Client Overview: A prominent Investment Bank with a large trading floor, faced significant challenges managing its market risk data and systems. The bank’s trading activities had grown rapidly, the demands of the market risk function had also grown due to increased product range, trading volumes and regulations. In over 15 years neither processes or systems had been streamlined or upgraded. The bank was spending heavily on maintaining data centers that were creaking at the seams and not fit for modern demands. This case study explores how streamlining and migrating to the cloud helped the bank reduce costs, enhance efficiency, and achieve regulatory compliance.
Understanding the Problem: At our first meeting the brief was stated as:
“We need to move the whole of risk to the cloud so that we can close the data centres and save a shed load of money”
What is the whole of risk? What does it look like? No one could answer, our first task was to answer these questions and build a picture of the current ‘As Is’ state.
Strategic Approach: We set to work identifying all the different teams and systems involved in the creation of risk metrics.We created a current state flow for market risk and evolved this through workshops and meetings

What Does
the Whole
of Risk
Look Like?
This comprehensive approach resulted in a detailed understanding of the risk calculations, the data and the systems, with this we created a swim lane process map for the ‘As Is’ state. Now we knew what ‘the whole of risk’ looked like.
Our analysis of the risk flow showed us that the bank had 24 different risk systems operating in silos, each with its own data requirements, often producing metrics that were no longer used.
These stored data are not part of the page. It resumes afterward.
 23 At15  0.38618 0.53874 0.70071
 24 At16  0.31402 0.93938 0.09717
 25 At17  0.25279 0.82909 0.49470
 26 At18  0.62696 0.89655 0.29744
 27 At19  0.88794 0.78536 0.70079
 28 At20  0.81447 0.68914 0.09799
```

| Site | Atoms in the cell | Neighbours (within 1.2 times either atom's nearest, as they are or scaled by covalent radii, with no atom but hydrogen between; a cation among anions lists only those) |
| --- | --- | --- |
| Mg1 | 1 | 6 At at 3.01–3.06 Å |
| Mg2 | 1 | 6 At at 3.01–3.06 Å |
| Mg3 | 1 | 6 At at 3.01–3.05 Å |
| Mg4 | 1 | 6 At at 3.01–3.05 Å |
| Al1 | 1 | 4 At at 2.55–2.78 Å |
| Al2 | 1 | 4 At at 2.55–2.78 Å |
| Al3 | 1 | 4 At at 2.55–2.78 Å |
| Al4 | 1 | 4 At at 2.55–2.78 Å |
| At1 | 1 | 1 Al at 2.55 Å |
| At2 | 1 | 1 Al at 2.60 Å |
| At3 | 1 | 3 Mg at 3.01–3.05 Å |
| At4 | 1 | 3 Mg at 3.02–3.04 Å |
| At5 | 1 | 1 Al at 2.60 Å |
| At6 | 1 | 3 Mg at 3.02–3.04 Å |
| At7 | 1 | 1 Al at 2.55 Å |
| At8 | 1 | 2 Al at 2.78 Å |
| At9 | 1 | 1 Al at 2.60 Å |
| At10 | 1 | 3 Mg at 3.01–3.04 Å |
| At11 | 1 | 1 Al at 2.55 Å |
| At12 | 1 | 2 Al at 2.78 Å |
| At13 | 1 | 3 Mg at 3.01–3.06 Å |
| At14 | 1 | 3 Mg at 3.01–3.05 Å |
| At15 | 1 | 2 Al at 2.78 Å |
| At16 | 1 | 3 Mg at 3.01–3.05 Å |
| At17 | 1 | 1 Al at 2.55 Å |
| At18 | 1 | 1 Al at 2.60 Å |
| At19 | 1 | 2 Al at 2.78 Å |
| At20 | 1 | 3 Mg at 3.01–3.06 Å |

The main run is in r²SCAN, on a 3×3×2 mesh of k-points. Its settings, its last cycles and its gradients are:

```
ENCUT = 600
LASPH = True
EDIFF = 5.6e-06
ISMEAR = 0
SIGMA = 0.03
METAGGA = R2SCAN
LEFG = True

       N       E                     dE             d eps       ncg     rms          rms(c)
DAV:   7    -0.131605955358E+04    0.10041E-02   -0.18144E-03  6640   0.328E-01    0.452E-02
DAV:   8    -0.131605950456E+04    0.49026E-04   -0.37426E-04  6840   0.101E-01    0.675E-02
DAV:   9    -0.131605950542E+04   -0.86737E-06   -0.96909E-06  3248   0.305E-02
   1 F= -.13160595E+04 E0= -.13160595E+04  d E =-.429507E-33

Electric field gradients (V/A^2)
---------------------------------------------------------------------
 ion       V_xx      V_yy      V_zz      V_xy      V_xz      V_yz
---------------------------------------------------------------------
   1      -0.667     0.514     0.153    -0.932    -1.477     1.280
   2      -0.982     0.891     0.091     0.446    -2.057    -0.615
   3      -0.617     0.549     0.068     0.091    -1.660    -0.190
   4      -0.774     0.649     0.125     0.204    -1.798    -0.366
   5      18.046     4.225   -22.270     8.796    -6.412    13.264
   6      18.139     4.005   -22.144     8.713    -6.459    13.275
   7      18.103     4.314   -22.417    -8.762    -6.724   -13.043
   8      18.427     3.828   -22.255    -8.913    -6.721   -13.204
   9    -658.312  -666.660  1324.972     8.418    49.591   -92.393
  10    -226.554   512.679  -286.125  -548.718   309.299  -623.960
  11      24.756    64.182   -88.938     5.980    28.546     1.261
  12      23.436    65.685   -89.121     0.692    20.544    10.339
  13    -234.963   521.917  -286.954  -544.032   304.639  -625.251
  14      27.855    68.080   -95.935     0.441    23.415     9.433
  15    -658.173  -668.436  1326.609     8.121    52.039   -87.160
  16     471.099   -18.656  -452.443   419.142  -293.681   526.911
  17    -227.882   516.353  -288.470   547.237   308.088   623.414
  18      22.985    65.989   -88.974     4.752    29.070     2.116
  19    -657.200  -668.282  1325.482    -8.425    54.640    83.132
  20     474.461    -4.576  -469.885  -411.998  -297.990  -519.696
  21      21.548    48.267   -69.815     5.070    26.318    -9.735
  22      26.337    50.361   -76.698    -6.688    15.881    -0.135
  23     467.703    -8.315  -459.388  -411.289  -298.289  -525.410
  24      21.352    48.962   -70.315    -5.710    19.116    -0.492
  25    -655.957  -666.923  1322.880    -8.481    61.263    92.166
  26    -223.361   496.451  -273.090   546.509   318.593   631.691
  27     468.167   -14.330  -453.837   426.709  -293.477   522.344
  28      23.080    46.702   -69.782     4.281    20.450    -7.954
```

For an error bar it is repeated in LAK, on a 3×3×2 mesh of k-points. Its settings, its last cycles and its gradients are:

```
ENCUT = 600
LASPH = True
EDIFF = 5.6e-06
ISMEAR = 0
SIGMA = 0.03
METAGGA = LAK
LEFG = True

       N       E                     dE             d eps       ncg     rms          rms(c)
DAV:   9     0.102369802005E+04   -0.86832E-06   -0.93444E-05  4696   0.624E-02    0.504E-02
DAV:  10     0.102369799086E+04   -0.29191E-04   -0.14712E-05  3528   0.248E-02    0.245E-02
DAV:  11     0.102369798847E+04   -0.23831E-05   -0.45591E-06  2960   0.233E-02
   1 F= 0.10236980E+04 E0= 0.10236980E+04  d E =-.497415E-59

Electric field gradients (V/A^2)
---------------------------------------------------------------------
 ion       V_xx      V_yy      V_zz      V_xy      V_xz      V_yz
---------------------------------------------------------------------
   1      -0.607     0.594     0.013    -1.041    -1.580     1.426
   2      -0.987     1.060    -0.073     0.512    -2.215    -0.709
   3      -0.548     0.701    -0.153     0.055    -1.776    -0.201
   4      -0.731     0.807    -0.076     0.214    -1.894    -0.387
   5      18.423     4.300   -22.723     9.020    -6.459    13.430
   6      18.522     4.076   -22.598     8.934    -6.512    13.442
   7      18.482     4.391   -22.872    -8.983    -6.780   -13.203
   8      18.822     3.894   -22.716    -9.133    -6.777   -13.370
   9    -700.990  -706.532  1407.522     9.310    54.461  -103.043
  10    -236.140   538.204  -302.064  -579.228   327.925  -657.239
  11      27.200    68.368   -95.568     5.358    29.534     2.582
  12      25.366    69.148   -94.514     1.250    20.665     9.917
  13    -245.041   548.005  -302.964  -574.296   322.911  -658.875
  14      29.897    71.165  -101.062     0.792    23.606     9.414
  15    -701.032  -708.385  1409.417     9.051    57.126   -97.779
  16     493.441   -16.666  -476.775   441.614  -312.383   561.276
  17    -237.484   542.214  -304.730   577.577   326.785   656.482
  18      25.173    70.131   -95.303     4.075    29.988     3.350
  19    -699.865  -708.077  1407.942    -9.535    59.876    93.156
  20     496.672    -1.773  -494.898  -434.272  -317.221  -553.521
  21      23.352    47.389   -70.741     5.016    28.397   -10.340
  22      27.814    48.824   -76.638    -6.473    16.910    -0.598
  23     490.186    -5.761  -484.425  -433.762  -317.582  -559.622
  24      22.731    47.446   -70.178    -5.543    20.102    -0.929
  25    -698.609  -706.970  1405.578    -9.412    66.747   102.698
  26    -232.673   521.342  -288.669   576.503   337.967   665.054
  27     490.116   -11.771  -478.345   449.361  -312.434   556.693
  28      24.895    45.552   -70.447     4.168    22.481    -8.604
```

At Al4, atom 8 of the table, the tensor's principal values are 7.08, 22.65 and -29.73 V/Å². As 1 V/Å² is 10²⁰ V/m², Vzz = -2.973×10²¹ V/m², and η = |0.708 − (2.265)|/2.973 = 0.52. Its coupling is C_Q = eQVzz/h = 0.02418 × (146.6) × (-2.973) = -10.540 MHz.

| Site | Atoms | Vzz (10²¹ V/m²) | η |
| --- | --- | --- | --- |
| Mg1 | 1 | +0.252 ± 0.023 | 0.42 ± 0.03 |
| Mg2 | 1 | -0.257 ± 0.022 | 0.67 ± <0.01 |
| Mg3 | 1 | -0.197 ± 0.017 | 0.49 ± 0.10 |
| Mg4 | 1 | -0.218 ± 0.015 | 0.55 ± 0.07 |
| Al1 | 1 | -2.961 ± 0.051 | 0.51 ± 0.01 |
| Al2 | 1 | -2.955 ± 0.051 | 0.51 ± 0.01 |
| Al3 | 1 | -2.966 ± 0.051 | 0.51 ± 0.01 |
| Al4 | 1 | -2.973 ± 0.052 | 0.52 ± 0.01 |
| At1 | 1 | +133.046 ± 8.345 | 0.02 ± <0.01 |
| At2 | 1 | +114.364 ± 6.176 | 0.10 ± <0.01 |
| At3 | 1 | -9.570 ± 0.661 | 0.36 ± 0.01 |
| At4 | 1 | -9.339 ± 0.513 | 0.42 ± <0.01 |
| At5 | 1 | +114.403 ± 6.193 | 0.10 ± <0.01 |
| At6 | 1 | -10.072 ± 0.494 | 0.36 ± 0.01 |
| At7 | 1 | +133.175 ± 8.369 | 0.02 ± <0.01 |
| At8 | 1 | -96.672 ± 5.791 | 0.47 ± 0.01 |
| At9 | 1 | +114.349 ± 6.166 | 0.10 ± <0.01 |
| At10 | 1 | -9.608 ± 0.631 | 0.39 ± 0.01 |
| At11 | 1 | +133.042 ± 8.328 | 0.02 ± <0.01 |
| At12 | 1 | -96.559 ± 5.779 | 0.47 ± 0.01 |
| At13 | 1 | -7.777 ± 0.189 | 0.27 ± 0.05 |
| At14 | 1 | -7.910 ± 0.021 | 0.32 ± 0.04 |
| At15 | 1 | -96.601 ± 5.829 | 0.46 ± 0.01 |
| At16 | 1 | -7.414 ± 0.020 | 0.36 ± 0.04 |
| At17 | 1 | +132.900 ± 8.363 | 0.02 ± <0.01 |
| At18 | 1 | +114.394 ± 6.151 | 0.10 ± <0.01 |
| At19 | 1 | -96.518 ± 5.806 | 0.49 ± 0.01 |
| At20 | 1 | -7.470 ± 0.149 | 0.28 ± 0.05 |

| Site | Nucleus | C_Q (MHz) | Lines with no applied or hyperfine field (MHz) |
| --- | --- | --- | --- |
| Mg1 | ²⁵Mg | +1.21 ± 0.11 | 0.21, 0.35 |
| Mg2 | ²⁵Mg | -1.24 ± 0.11 | 0.26, 0.35 |
| Mg3 | ²⁵Mg | -0.948 ± 0.082 | 0.175, 0.273 |
| Mg4 | ²⁵Mg | -1.05 ± 0.07 | 0.20, 0.30 |
| Al1 | ²⁷Al | -10.50 ± 0.18 | 1.97, 3.01 |
| Al2 | ²⁷Al | -10.48 ± 0.18 | 1.96, 3.00 |
| Al3 | ²⁷Al | -10.51 ± 0.18 | 1.97, 3.02 |
| Al4 | ²⁷Al | -10.54 ± 0.18 | 2.00, 3.02 |

## MgAl2At8, a competing phase

Within 0.02 Å its space group is P1, and its cell of 22 atoms has these vectors in Å, which fix x, y and z: a₁ = (8.8771, 0.0103, 0.0018); a₂ = (4.4424, 10.1895, -0.0189); a₃ = (4.4297, 0.8379, 10.3040). Each atom's number in VASP's tables for this cell (a supercell has its own), its site and its fractional coordinates are:

```
  1 Mg1   0.00267 0.74975 0.25051
  2 Mg2   0.99665 0.24916 0.74948
  3 Al1   0.82972 0.36115 0.47030
  4 Al2   0.66386 0.14012 0.02883
  5 Al3   0.16874 0.63973 0.53026
  6 Al4   0.33877 0.85927 0.97055
  7 At1   0.67700 0.21458 0.44730
  8 At2   0.34099 0.28709 0.05149
  9 At3   0.32246 0.78557 0.55352
 10 At4   0.66236 0.71405 0.94629
 11 At5   0.15596 0.21078 0.46634
 12 At6   0.83598 0.28924 0.03319
 13 At7   0.84257 0.79090 0.53400
 14 At8   0.16568 0.71042 0.96696
 15 At9   0.82846 0.54808 0.27234
 16 At10  0.65039 0.95267 0.22594
 17 At11  0.16861 0.45281 0.72782
 18 At12  0.34975 0.04736 0.77356
 19 At13  0.68000 0.46069 0.70070
 20 At14  0.84342 0.03805 0.79958
 21 At15  0.31788 0.53856 0.30056
 22 At16  0.15809 0.95996 0.20050
```

| Site | Atoms in the cell | Neighbours (within 1.2 times either atom's nearest, as they are or scaled by covalent radii, with no atom but hydrogen between; a cation among anions lists only those) |
| --- | --- | --- |
| Mg1 | 1 | 6 At at 2.99–3.12 Å |
| Mg2 | 1 | 6 At at 2.98–3.12 Å |
| Al1 | 1 | 4 At at 2.61–2.69 Å |
| Al2 | 1 | 4 At at 2.61–2.69 Å |
| Al3 | 1 | 4 At at 2.61–2.69 Å |
| Al4 | 1 | 4 At at 2.61–2.69 Å |
| At1 | 1 | 1 Al at 2.61 Å |
| At2 | 1 | 1 Al at 2.61 Å |
| At3 | 1 | 1 Al at 2.61 Å |
| At4 | 1 | 1 Al at 2.61 Å |
| At5 | 1 | 1 Al at 2.69 Å; 1 Mg at 2.98 Å |
| At6 | 1 | 1 Al at 2.69 Å; 1 Mg at 2.99 Å |
| At7 | 1 | 1 Al at 2.69 Å; 1 Mg at 2.99 Å |
| At8 | 1 | 1 Al at 2.69 Å; 1 Mg at 2.99 Å |
| At9 | 1 | 1 Al at 2.68 Å; 1 Mg at 3.12 Å |
| At10 | 1 | 1 Al at 2.68 Å; 1 Mg at 3.11 Å |
| At11 | 1 | 1 Al at 2.68 Å; 1 Mg at 3.12 Å |
| At12 | 1 | 1 Al at 2.68 Å; 1 Mg at 3.11 Å |
| At13 | 1 | 1 Al at 2.66 Å; 1 Mg at 3.01 Å |
| At14 | 1 | 1 Al at 2.66 Å; 1 Mg at 3.01 Å |
| At15 | 1 | 1 Al at 2.67 Å; 1 Mg at 3.01 Å |
| At16 | 1 | 1 Al at 2.67 Å; 1 Mg at 3.01 Å |

The main run is in r²SCAN, on a 3×3×3 mesh of k-points. Its settings, its last cycles and its gradients are:

```
ENCUT = 600
LASPH = True
EDIFF = 4.4e-06
ISMEAR = 0
SIGMA = 0.03
METAGGA = R2SCAN
LEFG = True

       N       E                     dE             d eps       ncg     rms          rms(c)
DAV:   7    -0.103486355237E+04   -0.37937E-04   -0.55235E-04  7416   0.217E-01    0.120E-01
DAV:   8    -0.103486357507E+04   -0.22694E-04   -0.14785E-04  6352   0.939E-02    0.838E-02
DAV:   9    -0.103486357402E+04    0.10445E-05   -0.41454E-06  3248   0.310E-02
   1 F= -.10348636E+04 E0= -.10348636E+04  d E =-.729429E-57

Electric field gradients (V/A^2)
---------------------------------------------------------------------
 ion       V_xx      V_yy      V_zz      V_xy      V_xz      V_yz
---------------------------------------------------------------------
   1       2.321     1.575    -3.896     0.112    -0.110    -2.206
   2       2.490     1.636    -4.126    -0.007    -0.103    -2.248
   3      -2.594     1.257     1.337    -7.276    -2.972    -1.680
   4      -2.746     0.965     1.782     6.761     2.895    -1.725
   5      -2.535     1.088     1.447    -7.295    -2.959    -1.533
   6      -3.157     1.369     1.788     7.049     3.150    -1.841
   7     537.076    31.898  -568.974   811.400    98.887    84.226
   8     543.757    25.766  -569.523  -809.484   -98.758    83.707
   9     544.194    24.917  -569.111   811.364   103.237    87.272
  10     557.474    11.654  -569.128  -805.320  -109.809    88.985
  11     287.040  -231.235   -55.805  -759.791   128.768    83.366
  12     292.812  -232.712   -60.100   764.296  -117.026    87.229
  13     287.557  -225.031   -62.526  -758.913   130.608    90.509
  14     303.405  -240.758   -62.646   756.690  -130.252    81.077
  15    -397.692   131.442   266.251   208.774   111.165  -756.854
  16    -391.130   141.004   250.126  -196.610  -117.053  -759.692
  17    -405.359   140.205   265.154   212.134   104.717  -755.001
  18    -391.929   141.757   250.172  -202.453  -108.228  -760.516
  19    -441.305  -210.680   651.986  -295.425   241.278   509.935
  20    -440.908  -190.327   631.235   299.528  -235.299   524.425
  21    -434.127  -202.926   637.053  -290.519   249.636   521.331
  22    -434.652  -205.540   640.192   290.271  -247.173   517.631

This led to a sprawling, costly, and inefficient data landscape.

Trading Regulations: FRTB; Basel 3; SFTR; PRA
Whilst we were building a picture of the whole of risk, some new regulatory requirements came along, namely, FRTB (Fundamental Review of the Trading Book; Basel III new Value Adjustments (xVA’s) ; SFTR (Securities Financing Transactions Regulation) and changes to PRA. After workshops with legal, quant and risk teams we knew that we needed to source data and calculate brand risk metrics such as ES (Expected Shortfall) not calculated by current systems. We worked closely with the technical architect to map a brand new ‘To Be’ flow that would be built straight into the cloud.
Implementation Steps

Stakeholder Engagement and RACI; Requirements Gathering and Documentation; Process Mapping and Use Case Development
- Stakeholder Engagement and RACI Matrix Development:
- Developed a comprehensive RACI (Responsible, Accountable, Consulted, Informed) matrix to clarify roles and responsibilities.
- Identified 24 risk systems within scope
- Requirements Gathering and Documentation:
- Conducted meetings and workshops to gather and document requirements.
- Mapped over 300 functional use cases across the 24 systems.
- Process Mapping and Use Case Development:
- Created a detailed ‘As Is’ process map and developed ‘To Be’ functional use cases.
- Produced user stories and use cases for regulatory compliance under Basel 3, FRTB and SFTR.
- Conducted a gap analysis to ensure all requirements for risk metrics were met.

Results and Outcomes:
- Cost Savings: Reduced data center costs
- Enhanced Efficiency: Streamlined 24 risk systems into a unified cloud platform.
- Regulatory Compliance: Improved accuracy and complied with regulatory standards.
- Improved Data Management: Enhanced data accessibility and decision-making capabilities.